I've tasted fine wine in the Hunter Valley, and cheap BBQ'd bangers by the beach.  I've been to gigs at the Olympic Stadium and the Sydney Opera House.  I've made lifelong friends in coffee shops.  I've swum in the sea most mornings (and learnt not to get caught in rip tides).  I've taken hour-long bus journeys (and the view has been so good I haven't checked my iPhone once).  I've visited my local pie shop at least four times a week - and still not got fat, hurrah.  I've woken up to the sound of waves and a view of the sea (see the photo from my bedroom window above).  I've spent lots of time with my best mate and his wife and watched their baby daughter grow day-by-day.  I've seen England win the Ashes.  I've been out-drunk by a 75-year old.  I've walked across hot coals.  I've spent way more than I've earnt.  Oh yeah, and I've written a book.
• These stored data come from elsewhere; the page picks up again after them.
O 0.441 9.9 13.722
O 0.379 6.863 13.887
Hf 10.796 1.067 13.998
O 8.858 1.725 14.25
O 3.017 8.112 14.236
O -0.06 3.145 14.261
O 4.413 0.194 14.531
Hf 10.218 5.125 14.565
Hf 10.145 8.587 14.737
O 8.265 4.677 14.816
O 7.932 8.736 14.845
Hf 2.236 10.096 14.757
H 5.69 4.89 15.035
Hf 7.922 0.115 15.141
O 1.597 1.206 15.089
O 6.577 1.837 15.144
O 3.182 5.177 15.108
Hf 1.866 3.355 15.246
Hf 1.901 6.804 15.339
Hf 7.436 6.635 15.384
O 9.632 10.512 15.392
O 3.879 2.841 15.627
O 9.465 6.814 15.582
O 0.736 5.072 15.796
O 0.943 8.588 15.848
O 5.822 5.348 15.925
Hf 4.943 1.258 16.134
O 6.258 10.582 16.677
N 3.129 10.503 16.826
H 6.203 9.643 16.947
Hf 4.099 4.783 16.964
H 3.663 9.665 17.068
O 2.92 6.585 17.151
N 6.931 7.479 17.229
H 10.593 3.101 17.332
N 2.225 3.588 17.439
H 1.478 0.08 17.541
H 8.531 8.791 17.581
H 2.614 2.703 17.757
H 6.291 6.894 17.766
C 2.193 10.783 17.935
H 9.31 6.487 18.023
H 2.842 7.042 17.992
C 7.9 8.084 18.14
H 8.288 2.562 18.202
H 0.863 4.985 18.2
Cl 5.255 2.612 18.268
C -0.006 3.021 18.336
H 2.759 0.92 18.407
H 0.348 1.987 18.426
C 1.189 3.964 18.41
H 1.772 8.798 18.578
N 4.695 5.563 18.803
C 8.816 7.059 18.815
H 4.631 7.665 18.894
H 7.391 8.687 18.908
C 2.194 9.713 19.012
H 9.043 1.319 19.207
C 8.754 2.374 19.174
H 10.417 8.44 19.171
H 9.654 4.327 19.333
H 3.231 9.5 19.3
C 9.963 3.277 19.378
H 1.605 3.958 19.428
H 5.221 4.929 19.394
H 8.195 6.348 19.376
C 4.427 6.791 19.533
C 9.87 7.672 19.731
H 3.359 6.865 19.823
H 7.986 2.534 19.933
H 10.608 6.905 19.993
H 0.386 10.389 19.974
C 1.407 10.108 20.26
H 10.385 3.121 20.378
H 2.378 1.356 20.495
H 6.306 6.876 20.568
C 5.24 6.953 20.81
H 5.265 9.1 20.845
H 8.589 9.076 20.804
H 1.306 9.227 20.901
C 9.294 8.268 21.012
C 2.351 0.42 21.057
H 3.381 0.17 21.325
H 5.01 6.121 21.488
C 4.965 8.28 21.508
H 8.76 7.501 21.58
H 3.884 8.39 21.658
H 10.076 8.673 21.656
H 1.801 0.61 21.98
H 6.764 8.338 22.716
C 5.682 8.413 22.844
H 5.468 9.371 23.319
H 5.374 7.623 23.532

A molecule (C4Cl3H10HfN), relaxed in r2SCAN+rVV10:
19
C4Cl3H10HfN
C 0.485 -2.735 0.664
C -0.378 -1.538 1.038
C -0.092 -0.319 0.169
C -0.956 0.875 0.535
N -0.633 2.039 -0.287
H 0.314 -3.031 -0.373
H 1.546 -2.5 0.769
H 0.269 -3.595 1.297
H -1.437 -1.802 0.948
H -0.213 -1.276 2.088
H -0.258 -0.576 -0.884
H 0.966 -0.045 0.272
H -2.013 0.611 0.409
H -0.811 1.117 1.596
H -1.243 2.824 -0.072
Hf 0.743 2.379 -1.667
Cl 0.387 4.577 -2.312
Cl 2.862 2.091 -0.74
Cl 0.461 0.904 -3.448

Sure, there have been one or two downsides:  I have missed my family and friends and the people I care about - a lot.  If Skype wasn't free then I'd be a lot poorer.  But I'm certainly not complaining.
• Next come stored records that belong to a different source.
C 3.522 6.123 14.496
C -1.832 6.152 14.509
C 0.855 7.706 14.498
C 3.556 3.02 14.578
Si -4.509 4.611 16.329
Si 6.242 4.62 16.324
Si 0.864 1.514 16.381
Si 3.562 3.04 16.425
Si -1.833 3.063 16.384
Si 0.826 4.615 16.408
Si -1.825 6.162 16.381
Si 3.546 6.165 16.385
Si 0.863 7.718 16.37
C -0.932 1.507 16.978
C -3.627 3.07 16.98
C 1.754 3.069 17.008
C -6.289 4.617 16.975
C -0.944 4.614 17.018
C 4.462 4.616 16.983
C -3.613 6.143 17
C 1.752 6.165 16.997
C -0.932 7.731 16.971
Si -0.92 1.522 18.869
Si -3.612 3.084 18.872
Si 1.767 3.082 18.884
Si -6.282 4.631 18.867
Si -0.921 4.63 18.889
Si 4.468 4.633 18.872
Si -3.605 6.168 18.881
Si 1.767 6.181 18.878
Si -0.92 7.742 18.865
C 2.664 1.54 19.487
C -0.029 3.07 19.488
C -2.699 4.627 19.494
C 2.684 4.634 19.484
C -0.028 6.199 19.483
C 5.35 6.198 19.481
C -2.713 7.724 19.482
C 2.66 7.727 19.486
C -0.005 9.288 19.478

A periodic cell (C36ORh83Si36), relaxed in r2SCAN with the first 30 atoms held:
156
Lattice="8.0618 4.6545 0 -8.0618 4.6545 0 0 0 25.4217" pbc="T T T"
Si -5.378 3.107 21.382
Si -0.003 3.106 21.382
Si 5.372 3.107 21.382
Si -2.696 4.651 21.382
Si 2.679 4.651 21.382
Si 8.053 4.651 21.382
Si -5.375 6.2 21.382
Si 0 6.201 21.382
Si 5.374 6.201 21.382
C -4.483 4.653 21.872
C 0.892 4.653 21.872
C 6.267 4.653 21.872
C 0.892 1.55 22.005
C -1.796 3.102 22.023
C 3.579 3.101 22.023
C -1.795 6.204 22.005
C 3.579 6.204 22.005
C 0.892 7.756 22.023
Rh -3.145 2.312 23.864
Rh -0.437 2.327 23.864
Rh 2.23 2.311 23.864
Rh -7.18 4.664 23.864
Rh -4.483 4.653 23.932
Rh -1.805 4.665 23.864
Rh 0.892 4.653 23.932
Rh 3.57 4.665 23.864
Rh 6.267 4.653 23.932
Rh -3.124 6.982 23.864
Rh -0.458 6.966 23.864
Rh 2.251 6.982 23.864
Rh 0.884 1.547 0.594
Rh -1.804 6.201 0.596
Rh 3.571 6.201 0.595
Rh -1.809 1.559 0.657
Rh -5.845 3.864 0.656
Rh -3.133 3.87 0.659
Rh -0.47 3.863 0.657
Rh 2.241 3.869 0.656
Rh 4.904 3.862 0.657
Rh -4.495 6.212 0.656
Rh 0.879 6.213 0.657
Rh -0.446 8.525 0.658
Rh -0.47 0.768 2.823
Rh -4.5 3.092 2.821
Rh 0.875 3.093 2.822
Rh -5.847 5.422 2.824
Rh -3.153 5.422 2.825
Rh -0.47 5.422 2.823
Rh 2.219 5.422 2.824
Rh 4.904 5.421 2.822
Rh -1.811 7.747 2.823
Rh -1.813 3.095 2.853
Rh 3.562 3.092 2.853
Rh 0.876 7.748 2.851
Rh -3.164 2.315 5.023
Rh -0.476 2.311 5.024
Rh 2.209 2.317 5.028
Rh -7.194 4.645 5.022
Rh -4.506 4.642 5.02
Rh -1.813 4.642 5.037
Rh 0.869 4.639 5.029
Rh 3.556 4.641 5.021
Rh 6.238 4.638 5.035
Rh -3.163 6.965 5.026
Rh -0.478 6.969 5.024
Rh 2.21 6.968 5.031
Rh -1.813 1.534 7.212
Rh 0.861 1.537 7.237
Rh -5.863 3.86 7.197
Rh -3.177 3.853 7.207
Rh -0.476 3.865 7.228
Rh 2.195 3.851 7.224
Rh 4.894 3.869 7.218
Rh -4.509 6.192 7.207
Rh -1.821 6.194 7.241
Rh 0.865 6.181 7.215
Rh 3.551 6.171 7.221
Rh -0.483 8.512 7.215
Rh -0.494 0.752 9.416
Rh -4.536 3.08 9.37
Rh -1.837 3.091 9.375
Rh 3.517 3.087 9.391
Rh -5.858 5.419 9.375
Rh -3.185 5.409 9.38
Rh -0.478 5.402 9.427
Rh 2.18 5.39 9.419
Rh 4.91 5.408 9.406
Rh 0.847 7.73 9.375
Rh -1.858 7.75 9.436
Rh 0.872 3.077 9.476
Rh -4.56 4.579 11.52
Rh -3.181 2.303 11.587
Rh -0.514 2.328 11.57
Rh -7.251 4.631 11.556
Rh -1.868 4.626 11.591
Rh 3.501 4.669 11.559
Rh -3.225 6.999 11.606
Rh -0.496 6.956 11.592
Rh 2.206 6.983 11.593
Rh 0.841 4.646 11.726
Rh 6.215 4.628 11.727
O 2.924 1.729 12.279
Si -2.697 1.617 13.803
Si -0.018 3.08 13.775
Si -7.992 4.666 13.789
Si -2.625 4.664 13.825
Si 2.758 4.684 13.805
Si -0.014 6.275 13.802
Si -2.695 7.732 13.807
Si 2.685 7.741 13.81
Si 2.739 1.6 13.921
C 0.909 4.675 14.335
C -4.448 4.661 14.432
C 6.291 4.675 14.352
C 0.939 1.576 14.453
C -1.769 3.114 14.505
C 3.603 3.136 14.522
C -1.777 6.223 14.504
C 3.601 6.227 14.505
C 0.912 7.777 14.5
Si 0.912 1.562 16.348
Si -4.457 4.654 16.346
Si 0.906 4.665 16.309
Si 6.283 4.665 16.317
Si -1.777 3.111 16.369
Si 3.601 3.125 16.38
Si -1.782 6.218 16.37
Si 3.598 6.219 16.371
Si 0.908 7.77 16.366
C -0.882 1.549 16.959
C -3.57 3.115 16.986
C 1.796 3.124 16.961
C -6.25 4.666 16.971
C -0.872 4.665 16.965
C 4.506 4.67 16.976
C -3.576 6.21 16.981
C 1.796 6.205 16.963
C -0.891 7.778 16.968
Si -0.891 1.548 18.859
Si -3.578 3.111 18.87
Si 1.791 3.115 18.859
Si -6.26 4.661 18.862
Si -0.882 4.66 18.861
Si 4.495 4.662 18.866
Si -3.58 6.206 18.867
Si 1.792 6.203 18.859
Si -0.895 7.771 18.862
C -2.684 1.567 19.48
C 2.684 1.569 19.476
C -0.004 3.096 19.474
C -8.044 4.658 19.477
C -2.667 4.658 19.478
C 2.706 4.658 19.474
C -0.002 6.223 19.474
C 2.683 7.75 19.475
C -2.69 7.752 19.479

A periodic cell (C36ORh84Si36), relaxed in r2SCAN with the first 30 atoms held:
157
Lattice="8.0618 4.6545 0 -8.0618 4.6545 0 0 0 25.4217" pbc="T T T"
Si -5.378 3.107 21.382
Si -0.003 3.106 21.382
Si 5.372 3.107 21.382
Si -2.696 4.651 21.382
Si 2.679 4.651 21.382
Si 8.053 4.651 21.382
Si -5.375 6.2 21.382
Si 0 6.201 21.382
Si 5.374 6.201 21.382
C -4.483 4.653 21.872
C 0.892 4.653 21.872
C 6.267 4.653 21.872
C 0.892 1.55 22.005
C -1.796 3.102 22.023
C 3.579 3.101 22.023
C -1.795 6.204 22.005
C 3.579 6.204 22.005
C 0.892 7.756 22.023
Rh -3.145 2.312 23.864
Rh -0.437 2.327 23.864
Rh 2.23 2.311 23.864
Rh -7.18 4.664 23.864
Rh -4.483 4.653 23.932
Rh -1.805 4.665 23.864
Rh 0.892 4.653 23.932
Rh 3.57 4.665 23.864
Rh 6.267 4.653 23.932
Rh -3.124 6.982 23.864
Rh -0.458 6.966 23.864
Rh 2.251 6.982 23.864
Rh 0.87 1.548 0.586
Rh -1.822 1.561 0.644
Rh -5.86 3.865 0.643
Rh -3.147 3.872 0.645
Rh -0.484 3.864 0.644
Rh 2.227 3.872 0.646
Rh 4.89 3.864 0.642
Rh -4.511 6.216 0.644
Rh -1.817 6.202 0.585
Rh 0.865 6.214 0.643
Rh 3.557 6.203 0.585
Rh -0.459 8.525 0.645
Rh -0.495 0.768 2.803
Rh -4.527 3.095 2.798
Rh -1.841 3.095 2.829
Rh 0.848 3.095 2.801
Rh 3.534 3.096 2.829
Rh -5.873 5.423 2.802
Rh -3.183 5.426 2.8
Rh -0.496 5.421 2.8
Rh 2.194 5.424 2.804
Rh 4.879 5.423 2.8
Rh -1.84 7.748 2.798
Rh 0.848 7.748 2.828
Rh -3.205 2.321 4.991
Rh -0.516 2.314 4.992
Rh 2.17 2.319 4.999
Rh -7.232 4.643 4.995
Rh -4.553 4.648 4.989
Rh -1.86 4.648 4.991
Rh 0.829 4.644 4.996
Rh 3.52 4.647 4.994
Rh 6.203 4.641 4.995
Rh -3.207 6.972 4.994
Rh -0.52 6.968 4.985
Rh 2.173 6.971 4.995
Rh -1.874 1.533 7.162
Rh 0.813 1.529 7.183
Rh -5.913 3.874 7.184
Rh -3.239 3.866 7.163
Rh -0.543 3.876 7.16
Rh 2.155 3.866 7.171
Rh 4.836 3.875 7.185
Rh -4.561 6.194 7.181
Rh -1.884 6.203 7.185
Rh 0.82 6.197 7.165
Rh 3.506 6.2 7.19
Rh -0.546 8.506 7.172
Rh -0.552 0.716 9.318
Rh -1.931 3.098 9.296
Rh 0.786 3.093 9.316
Rh -0.56 5.429 9.328
Rh 2.146 5.416 9.334
Rh -4.597 3.101 9.373
Rh 3.476 3.083 9.357
Rh -5.91 5.41 9.383
Rh -3.252 5.411 9.356
Rh 4.833 5.406 9.383
Rh -1.91 7.745 9.385
Rh 0.788 7.736 9.351
Rh -0.717 2.209 11.342
Rh 0.779 4.76 11.441
Rh -1.939 4.633 11.528
Rh -3.262 2.289 11.593
Rh 2.189 2.26 11.607
Rh -7.32 4.626 11.567
Rh -4.597 4.613 11.64
Rh 3.419 4.638 11.579
Rh -0.561 6.95 11.593
Rh -3.244 6.971 11.574
Rh 2.147 6.98 11.58
Rh 6.134 4.591 11.678
O 0.527 3.103 12.531
Si -2.656 1.603 13.797
Si 2.733 1.588 13.833
Si -7.96 4.657 13.83
Si -2.578 4.665 13.793
Si 0.042 6.245 13.823
Si -2.66 7.713 13.786
Si 2.717 7.714 13.791
Si 2.786 4.679 13.861
Si 0.111 3.112 14.142
C -4.416 4.65 14.372
C 6.32 4.661 14.363
C -1.711 3.111 14.504
C 3.637 3.109 14.511
C 0.978 4.708 14.531
C -1.739 6.21 14.501
C 3.646 6.225 14.521
C 0.954 7.763 14.513
C 0.967 1.532 14.577
Si -4.438 4.656 16.33
Si 6.304 4.658 16.323
Si 0.949 1.534 16.427
Si -1.754 3.111 16.39
Si 3.622 3.107 16.381
Si 0.954 4.692 16.409
Si -1.753 6.21 16.37
Si 3.626 6.217 16.385
Si 0.94 7.761 16.383
C -0.866 1.543 16.984
C -3.547 3.12 16.982
C 1.828 3.115 17.007
C -6.212 4.646 17.001
C -0.851 4.664 16.997
C 4.525 4.66 16.978
C -3.552 6.199 16.976
C 1.839 6.224 17.02
C -0.865 7.772 16.972
Si -0.881 1.545 18.873
Si -3.564 3.114 18.874
Si 1.813 3.11 18.884
Si -6.236 4.652 18.882
Si -0.872 4.659 18.879
Si 4.507 4.657 18.869
Si -3.566 6.2 18.868
Si 1.816 6.211 18.89
Si -0.88 7.766 18.865
C -2.677 1.565 19.482
C 2.701 1.563 19.487
C -5.357 3.096 19.494
C 0.009 3.093 19.483
C -8.029 4.654 19.482
C -2.657 4.657 19.486
C 2.722 4.657 19.488
C 0.012 6.223 19.484
C -2.677 7.747 19.478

What the last three months has really given me though is something I never normally have enough of: Time.

The time to work out in the gym every day.  The time to wait at the bus stop for half an hour and not care.  The time to walk along the beach, just because I can.  Even the time to ponder why Aussie pies are so very tasty.

Most of all, the time to think.

As the Roman philosopher Seneca said.

Time discovers truth.

And I've had the time to think about what's really important to me; the work I care about, the people I love, my purpose, what I want to do next, the projects I want to work on, the things I want to learn, the places I want to see and the people I want to see them with.